Exercise text:
=== Section Start ===

31 July 2007 – Lost Day

I spent the entire day at the univ yesterday getting caught up. My old friend, Dan Bowman, was in town last night, so Suzi and I had dinner with him. Afterwards he came over to the house and we talked about motorcycles and life for a few hours. Dan goes through bikes, either by buying and selling them rather quickly or by trashing them. Like my buddy Greg Calhoun, he bluto-izes them. In recent months he’s laid down a new ZX-10R on both sides and most recently grenaded the motor on his KTM Supermotard. He’s a great guy though, so don’t give him a hard time about his care towards his bikes. We were talking Supermotards, as he’s been raging for one for several years. He said his KTM was the most fun he’s ever had on a street bike. After our test last week in CA I can relate. They’re a hoot. We lamented the fact that Suzuki doesn’t make a SM version of their DRZ650. Bummer. The hypermotard is a neat concept, but it’s 75 pounds too heavy. Ducati’s indicated weight is 390 lbs, which usually doesn’t include fuel.  That weight puts it about 10 pounds lighter than a Monster, and while a bike of that weight is flickable, it can’t compare with something 50 pounds lighter. If you look at the weights of a good SM, they’re all around 325-350 wet. It’s a shame that Ducati hasn’t made a single in 4 decades (the supermono doesn’t count). The KTM 690 is my favorite looking SM. Aprilia’s smaller SM is nice, but Dan said the motor is a race design and has to be built every 3000 miles. I’ll have to check into that. I can’t imagine Aprilia marketing a motor that needs that level of tuning. SM’s are a growing craze here, but we’re trailing Europe and Asia in finding out their appeal.

The above pic is a shot of the 4 bikes we tested in Calif. Each one excelled at some aspect. Today I’ll be hitting the keyboard alot in an attempt to add a thousand words to the comparison story.

Well, I got some bad news yesterday. My favorite supply rep, Dan Green, is no longer employed by Lockhart Philips. He was good to me and understood my business and my needs. When a rep leaves, they don’t give advance notice. You just get another voice on the line. I was swearing when I got the typical response by the new rep. “Dan no longer works at this company”. I was yelling expletives for a minute. The new guy didn’t know my name, my company, or his products. Shit…..

Nothing else to report other than I’m considering making the DD a weekly thing. Readership has been dwindling, and my life is getting more hectic by the day. I appreciate those of you that check in daily, but I’m starting to bore myself with my ramblings. I’ve been dedicated to the DD, but I don’t think much would be lost by a longer weekly posting. I’ll decide on it in the next week or so. I’m not chasing “but I read it daily” or “you suck!” replies, so please don’t feel that I’m fishing for compliments or disparagements.

30 July 2007 – The Dog Days

The heat index went past 100 yesterday. It’s just miserable doing anything outside. It was a good weekend to be in the mountains, but not in the panhandle of Florida. It could be worse though— at least no hurricanes….. yet.

=== Section End ===

What you have to do:
Answer these from the motorcycle diary text:
(a) Who joined the writer and Dan Bowman for dinner?
(b) Which company did the supply rep Dan Green no longer work for?
(c) What mark did the heat index pass, according to the entry headed "The Dog Days"?

Dataset excerpt:
=== Section Start ===

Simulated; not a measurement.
{"formula": "PbO2", "space_group": "Pnma", "property": "Seebeck coefficient against doping and temperature", "of": {"carriers": "electrons"}, "method": {"name": "Boltzmann equation at a constant relaxation time, on HSE06's bands with spin–orbit coupling, as our own script fitted them to its levels and r²SCAN's", "program": "The DFT code and BoltzTraP2 26.3.1", "known_error": "In our tests on five undoped semimetals at 300 K, it had the wrong sign in two, and missed the measured coefficients by 8 to 79 μV/K, while it gave another, Fe₂VAl, a false gap of about 1 eV. In later tests with the DFT code on ScAs and WSi₂, whose bands overlap by over 1 eV, it had the right signs, and missed their small coefficients by up to 7 μV/K. Our only test on a doped crystal whose bands overlap by over 0.1 eV in r²SCAN was Cu₃SbSe₄, which is really a semiconductor, and there it missed measured coefficients by up to 370 μV/K."}, "notes": ["BoltzTraP2 interpolated the bands from 178 k-points that symmetry leaves distinct, and misses further points near the edges by about 3 meV.", "The undoped values hang on the gap, and the coefficient above all on the assumption that electrons and holes have the same relaxation time. At 300 K they hold only for a perfect crystal, since a real one's defects can outnumber so few carriers. At 300 K the coefficient can be tens of μV/K off, since the sums count no state over 18 kT from the Fermi level.", "Each mass is that of one parabolic band with as many electrons and the same conductivity or Seebeck coefficient. Those are of the electrons alone, and count the undoped crystal's own among them.", "The values without an axis are for grains of all orientations side by side.", "While one sign of carrier conducts, the coefficient depends on how the relaxation time changes with energy, and not on its length. The second set of values has scattering in proportion to the density of states, which in doped crystals missed measurements by more, nearly always falling short, and sometimes had the wrong sign.", "The highest power factor is sought among the dopings of 10¹⁷ to 10²¹ per cm³ that give the coefficient the carriers' own sign, and leave the Fermi level within 0.5 eV of the gap.", "Doping only moves the Fermi level in the static crystal's bands, which is crude at 10²¹ per cm³. Phonon drag and polarons are left out, and whether the crystal can be so doped or so heated isn't calculated."], "caution": "Some of these results are doubtful; see the notes after them.", "structure": {"cell": {"a": 8.089, "b": 3.512, "c": 5.632}, "sites": [["Pb", "4c", 0.1642, 0.25, 0.1501], ["O", "4c", 0.3641, 0.25, 0.8819], ["O", "4c", 0.39, 0.25, 0.3957]], "relaxed_in": "r²SCAN", "starting_structure": "a calculated one from the Materials Project"}, "values": {"net_doping_per_cm3": [1e+18, 1e+19, 1e+20, 1e+21], "seebeck_coefficient_microvolt_per_K": {"300 K": [-223, -82, -22, null], "600 K": [-296, -147, -44, null], "900 K": [-214, -179, -66, null]}, "seebeck_coefficient_with_scattering_by_density_of_states_microvolt_per_K": {"300 K": [-169, -46, -6, null], "600 K": [-241, -96, -13, null], "900 K": [-175, -126, -24, null]}, "seebeck_coefficient_by_axis_microvolt_per_K": {"a": {"300 K": [-220, -82, -21, null], "600 K": [-291, -146, -43, null], "900 K": [-208, -176, -65, null]}, "b": {"300 K": [-227, -84, -22, null], "600 K": [-300, -149, -45, null], "900 K": [-220, -181, -67, null]}, "c": {"300 K": [-223, -82, -22, null], "600 K": [-297, -146, -43, null], "900 K": [-215, -178, -65, null]}}, "conductivity_over_relaxation_time_1e18_per_ohm_m_s": {"300 K": [0.22, 1.9, 14, null], "600 K": [0.24, 1.8, 14, null], "900 K": [1.0, 2.0, 14, null]}, "conductivity_over_relaxation_time_by_axis_1e18_per_ohm_m_s": {"a": {"300 K": [0.21, 1.7, 12, null], "600 K": [0.22, 1.7, 12, null], "900 K": [0.94, 1.8, 12, null]}, "b": {"300 K": [0.21, 1.9, 14, null], "600 K": [0.24, 1.8, 14, null], "900 K": [1.0, 2.0, 14, null]}, "c": {"300 K": [0.24, 2.1, 15, null], "600 K": [0.26, 2.0, 15, null], "900 K": [1.1, 2.2, 15, null]}}, "undoped_seebeck_coefficient_microvolt_per_K": {"300 K": -721, "600 K": -334, "900 K": -217}, "undoped_seebeck_coefficient_with_scattering_by_density_of_states_microvolt_per_K": {"300 K": -736, "600 K": -309, "900 K": -182}, "undoped_seebeck_coefficient_by_axis_microvolt_per_K": {"a": {"300 K": -684, "600 K": -318, "900 K": -209}, "b": {"300 K": -715, "600 K": -339, "900 K": -222}, "c": {"300 K": -761, "600 K": -341, "900 K": -218}}, "undoped_conductivity_over_relaxation_time_1e18_per_ohm_m_s": {"300 K": 0.00028, "600 K": 0.11, "900 K": 0.96}, "undoped_conductivity_over_relaxation_time_by_axis_1e18_per_ohm_m_s": {"a": {"300 K": 0.00027, "600 K": 0.1, "900 K": 0.87}, "b": {"300 K": 0.00026, "600 K": 0.11, "900 K": 0.95}, "c": {"300 K": 0.0003, "600 K": 0.12, "900 K": 1.0}}, "undoped_carriers_of_each_sign_per_cm3": {"300 K": 1200000000000000.0, "600 K": 5.4e+17, "900 K": 5.2e+18}, "fermi_level_above_the_conduction_band_bottom_eV": {"300 K": [0.01, 0.12, 0.48, null], "600 K": [-0.04, 0.1, 0.48, null], "900 K": [0.01, 0.09, 0.46, null]}, "conductivity_mass_in_electron_masses": {"300 K": [0.13, 0.15, 0.2, null], "600 K": [0.14, 0.16, 0.2, null], "900 K": [0.16, 0.16, 0.21, null]}, "seebeck_mass_in_electron_masses": {"300 K": [0.12, 0.13, 0.15, null], "600 K": [0.13, 0.14, 0.16, null], "900 K": [0.14, 0.14, 0.16, null]}, "highest_power_factor_over_relaxation_time_1e10_W_per_m_K2_s": {"300 K": 1.3, "600 K": 4.0, "900 K": 7.2}, "doping_at_that_power_factor_per_cm3": {"300 K": 4e+18, "600 K": 1e+19, "900 K": 3e+19}, "seebeck_coefficient_at_that_power_factor_microvolt_per_K": {"300 K": -121, "600 K": -124, "900 K": -129}, "gap_of_these_bands_eV": 0.5}, "ground_state": {"method": "r²SCAN", "program": "dft", "energy_above_hull_meV_per_atom": 65, "magnetic_order": "none"}, "notes_on_the_results": {"notes": ["The bands are r²SCAN's, corrected by a fit to HSE06's own levels at 54 k-points. Near the edges the fit misses a point that is left out of it by about 10 meV, on average.", "The bands have a gap of 0.50 eV, against an overlap of 0.11 eV in r²SCAN with spin–orbit coupling. HSE06 was made self-consistent on a thin k-mesh, which can widen a narrow gap by about 0.05 eV.", "Within 0.3 eV of their bottom, the conduction bands have minima at Γ (one valley). Near the valence band's top the fit misses one of HSE06's own levels by 37 meV.", "If the real crystal has a gap, even HSE06 may leave it too narrow or closed, since the structure was relaxed without one, which can move the bonds that set it.", "The undoped crystal's own electrons and holes change the coefficient by 10 μV/K or more up to 10¹⁸ per cm³ at 600 K and up to 10¹⁹ at 900 K, and the second set's often at heavier doping and lower temperature too. Those values hang on the gap, and on giving electrons and holes the same relaxation time.", "A null Seebeck coefficient at one doping is where the Fermi level would lie over 0.5 eV beyond the gap, which wasn't calculated.", "The remaining notes are on the crystal's structure and ground state.", "The crystal lies 65 meV per atom above another structure of this formula, a measured one (COD 9014175) in space group P4_2/mnm.", "The ground state's bands, in r²SCAN, touch or overlap only slightly, and that functional can close a real gap."]}, "run_times": {"this_property": ["r²SCAN+SOC single point with band energies, 7 runs (12 atoms, 336 k-points): from 16 s (bands at 16 k-points) to 35 s (bands at 115 k-points) on 16 vCPUs (AMD EPYC), summing to 2.9 min.", "Gaussian-process model of a hybrid's correction to the bands, 4 runs: 2 s each on 4 vCPUs (AMD EPYC), summing to 8 s.", "HSE06+SOC single point with band energies, 3 runs (12 atoms, 30 k-points, light settings): from 76 s (bands at 12 k-points) to 1.8 min (bands at 18 k-points) on 16 vCPUs (AMD EPYC), summing to 4.5 min.", "BoltzTraP2, band interpolation and Boltzmann transport (12 atoms, 12 bands, 178 irreducible k-points): 14 s on 4 vCPUs (AMD EPYC).", "BoltzTraP2, band interpolation and search for valleys (12 atoms, 12 bands, 178 irreducible k-points): 11 s on 4 vCPUs (AMD EPYC).", "Together these used 2.0 vCPU-hours."]}}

=== Section End ===

Answer to this task:
(a) Suzi
(b) Lockhart Philips
(c) 100